Salary data is used from the publicly available Census Bureau data. Raw and cleaned data can be found in starter/data folder. They are tracked by DVC.
Data cleaning is as simple as possibly be, where nan and empty spaces in the strings were just cleared.
data.py in the starter/starter/ml/ contains the process_data function that uses one hot encoder and label binarizer from sklearn to encode given categorical features. You can find encoder and label binarizer models saved in starter/model folder as .pkl files
model.py in the starter/starter/ml contains three functions that we use for training, computing metrics and inference. Random Forest Classifier with n_estimators=20 (rest left as default) is trained over the processed data (using train_model.py in starter/starter/) by process_data where train and test sets were separated with 0.2 using train_test_split by sklearn. You can find details about the model and metrics in model_card. Random Forest Classifier model saved as RF_Classifier.pkl into the starter/model folder.
Recall, precision, fbeta metrics were calculated over the test data and metrics.csv in the starter/stater folder and model_card contains the metric results.
To understand the bias in the model, model slicing method is applied to 'occupation' feature where metrics were calculated over all of its unique values. It is found that there are two values that need to be taken care of carefully in order to avoid from bias, which again details can be found model_card. You can check the data from slice_output.csv and slice_output.txt in starter/starter/ml folder.
We are applying two pytest:
- To check all three functions in model.py (test_model.py)
- To check API for both GET and POST methods (test_api.py)
FastAPI is used for the deployment and together with the Continous Deployment and Continous Integration (provided by Git Actions), this repo connected to Heroku with all of these options.
During the continous integration, GitHub checks flake8, pytest, and general CI, which is then deployed to Heroku when any push to GitHub is made passes all of these.

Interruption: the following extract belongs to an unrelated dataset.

["Zr", 0.6091, 0.7729, 0.6574], ["Hf", 0.5218, 0.5846, 0.7954], ["O", 0.5675, 0.5197, 0.4949], ["Zr", 0.9058, 0.3212, 0.7203], ["O", 0.0572, 0.0596, 0.8277], ["O", 0.2112, 0.6314, 0.8828], ["O", 0.0532, 0.2357, 0.6838], ["O", 0.9257, 0.526, 0.5047], ["O", 0.7205, 0.2773, 0.8909], ["Zr", 0.0233, 0.6437, 0.8852], ["O", 0.0179, 0.9138, 0.738], ["O", 0.742, 0.3381, 0.5063], ["O", 0.7291, 0.0376, 0.9415], ["O", 0.3817, 0.7533, 0.7666], ["Zr", 0.4553, 0.0742, 0.8209], ["O", 0.5594, 0.1998, 0.8451], ["Zr", 0.6113, 0.1462, 0.9066], ["Hf", 0.7529, 0.5872, 0.7375], ["O", 0.3867, 0.4121, 0.5826], ["O", 0.9782, 0.7945, 0.6564], ["Zr", 0.1767, 0.9607, 0.874], ["O", 0.9398, 0.2375, 0.869], ["O", 0.1874, 0.1323, 0.8958], ["O", 0.3733, 0.1855, 0.5922], ["O", 0.7078, 0.6252, 0.6731], ["O", 0.2893, 0.903, 0.5845], ["O", 0.9747, 0.1615, 0.7576], ["O", 0.0246, 0.4503, 0.706], ["O", 0.2096, 0.4748, 0.5392], ["O", 0.9216, 0.4057, 0.7751], ["Zr", 0.4807, 0.2833, 0.6326], ["O", 0.1078, 0.3686, 0.6147], ["O", 0.7853, 0.5001, 0.9484], ["Zr", 0.4117, 0.5718, 0.6239], ["Hf", 0.8269, 0.8999, 0.9044], ["O", 0.132, 0.5861, 0.4657], ["Hf", 0.3291, 0.3846, 0.8161], ["O", 0.4933, 0.017, 0.8873], ["O", 0.9159, 0.6474, 0.7425], ["O", 0.8583, 0.3306, 0.6478], ["Zr", 0.0391, 0.7554, 0.7167], ["O", 0.2916, 0.687, 0.5953], ["Hf", 0.7131, 0.2015, 0.5528], ["O", 0.4594, 0.5382, 0.7393], ["O", 0.7586, 0.4272, 0.7084], ["Zr", 0.5081, 0.8352, 0.8804], ["O", 0.0827, 0.7124, 0.9481], ["Zr", 0.4065, 0.4166, 0.9268], ["O", 0.5339, 0.8207, 0.5971], ["Zr", 0.2256, 0.7064, 0.8218], ["O", 0.3082, 0.2681, 0.6717], ["Zr", 0.2356, 0.2981, 0.5694], ["O", 0.1527, 0.3356, 0.803], ["Hf", 0.3153, 0.618, 0.7198], ["O", 0.3232, 0.3561, 0.8767], ["O", 0.7611, 0.4908, 0.8665], ["O", 0.6837, 0.5018, 0.7873], ["Zr", 0.7377, 0.5305, 0.5214], ["O", 0.6365, 0.6446, 0.9739], ["O", 0.0549, 0.665, 0.5884], ["O", 0.5057, 0.4136, 0.8188], ["O", 0.6643, 0.8119, 0.9097], ["O", 0.863, 0.7251, 0.8927], ["Hf", 0.4011, 0.79, 0.555], ["O", 0.1043, 0.125, 0.9801], ["Zr", 0.0805, 0.5931, 0.5331], ["Hf", 0.9036, 0.9161, 0.6201], ["O", 0.5594, 0.6724, 0.8551], ["O", 0.0575, 0.0373, 0.4923], ["O", 0.5315, 0.2252, 0.6881], ["Zr", 0.8642, 0.3844, 0.9087], ["O", 0.654, 0.0455, 0.5696], ["O", 0.4381, 0.7731, 0.9432], ["Zr", 0.0321, 0.1503, 0.9171], ["O", 0.3338, 0.5629, 0.8137], ["O", 0.2817, 0.5184, 0.6615], ["O", 0.5149, 0.8993, 0.5152], ["O", 0.3582, 0.2207, 0.7869], ["Hf", 0.154, 0.7833, 0.6203], ["O", 0.8706, 0.8698, 0.9715], ["Hf", 0.1738, 0.384, 0.677], ["O", 0.4846, 0.6215, 0.5648], ["Zr", 0.0719, 0.4909, 0.7722], ["O", 0.9412, 0.2783, 0.9558], ["O", 0.9961, 0.9817, 0.9073], ["O", 0.2102, 0.1054, 0.734], ["Zr", 0.1707, 0.1569, 0.7935], ["O", 0.7992, 0.0091, 0.8538], ["O", 0.6421, 0.2896, 0.601], ["Hf", 0.5221, 0.8546, 0.7575], ["O", 0.5469, 0.4984, 0.9128], ["Hf", 0.0574, 0.0559, 0.704], ["O", 0.0698, 0.5943, 0.824], ["O", 0.3804, 0.4027, 0.4719], ["O", 0.6051, 0.8853, 0.702], ["Hf", 0.6818, 0.6159, 0.9051], ["O", 0.0551, 0.9095, 0.5863], ["O", 0.2315, 0.4572, 0.7377], ["O", 0.7461, 0.52, 0.5823], ["Hf", 0.3933, 0.1475, 0.7151], ["O", 0.9281, 0.0656, 0.6528], ["O", 0.154, 0.9692, 0.6599], ["Zr", 0.6718, 0.8795, 0.5585], ["O", 0.5377, 0.9046, 0.8188], ["O", 0.6307, 0.7098, 0.7615], ["O", 0.5105, 0.2464, 0.9449], ["Hf", 0.2639, 0.7294, 0.9305], ["Hf", 0.0062, 0.9029, 0.5239], ["O", 0.3657, 0.3681, 0.9898], ["O", 0.7637, 0.2366, 0.7968], ["O", 0.2267, 0.9141, 0.9405], ["Zr", 0.7204, 0.4484, 0.6423], ["Zr", 0.6732, 0.3544, 0.83], ["O", 0.1412, 0.1544, 0.5954], ["O", 0.3219, 0.8189, 0.8701], ["O", 0.8756, 0.1877, 0.5702], ["O", 0.1146, 0.7676, 0.5112], ["O", 0.0051, 0.4806, 0.9004], ["Zr", 0.3883, 0.5161, 0.5251], ["O", 0.6409, 0.1308, 0.4882], ["O", 0.4494, 0.6889, 0.6707], ["O", 0.336, 0.6857, 0.5051], ["O", 0.0976, 0.8126, 0.8505], ["Zr", 0.9822, 0.2264, 0.6193], ["O", 0.3859, 0.0351, 0.6685], ["O", 0.1913, 0.7274, 0.6803], ["O", 0.3033, 0.5594, 0.9536], ["Zr", 0.2745, 0.0477, 0.6202], ["Hf", 0.8887, 0.1315, 0.821], ["O", 0.7306, 0.7157, 0.511], ["O", 0.4723, 0.032, 0.7569], ["O", 0.8976, 0.8729, 0.4696]]}, "definitions": "The barrier for holes is the channel's valence edge less the insulator's, and that for electrons is the insulator's conduction edge less the channel's. By our own rule, the glass's valence edge passes over one filled level for every 20 anions, which in oxides usually puts it 0.2 to 0.7 eV under the highest, and with nitrogen can put it further. Its conduction edge passes over up to as many empty levels that are spread over fewer than ten atoms.", "run_times": ["r²SCAN and HSE06 on the channel's crystal in our DFT code (8 atoms): 46 s on 16 vCPUs (Intel Xeon).", "melt, quench and vibrations of the glass with PET-MAD, 6 runs (99 atoms): 1,718 to 1,877 s each on 4 vCPUs (AMD EPYC).", "r²SCAN relaxation of the glass in our DFT code, 6 runs (99 atoms): 141 to 843 s each on 16 vCPUs (AMD EPYC, Intel Xeon).", "levels of the glass in our DFT code, once with HSE06 and twice with dielectric-dependent PBE0, 6 runs (99 atoms): 269 to 452 s each on 16 vCPUs (AMD EPYC).", "melt and quench of the insulator on the channel with PET-MAD, 10 runs (226 atoms): 507 to 1,978 s each on 16 vCPUs (AMD EPYC, Intel Xeon).", "r²SCAN relaxation of the stack in our DFT code, 10 runs (226 atoms): 268 to 491 s each on 16 vCPUs (AMD EPYC, Intel Xeon)."]}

You can find the app: Salary Predictor App
You can send a post request to receive any prediction:
uploading_data = {
"age": 35,
"workclass": "Private",
"fnlgt": 45780,
"education": "Bachelors",
"education_num": 13,
"marital_status": "Never-married",
"occupation": "Prof-specialty",
"relationship": "Not-in-family",
"race": "Black",
"sex": "Female",
"capital_gain": 3000,
"capital_loss": 500,
"hours_per_week": 40,
"native_country": "Jamaica"
}
uploading_data = json.dumps(uploading_data).encode('utf8')
response = requests.post(
'https://salary-predictor-tg.herokuapp.com/inference',
uploading_data)
print(f'Salary Prediction of a given data: {response.json()}')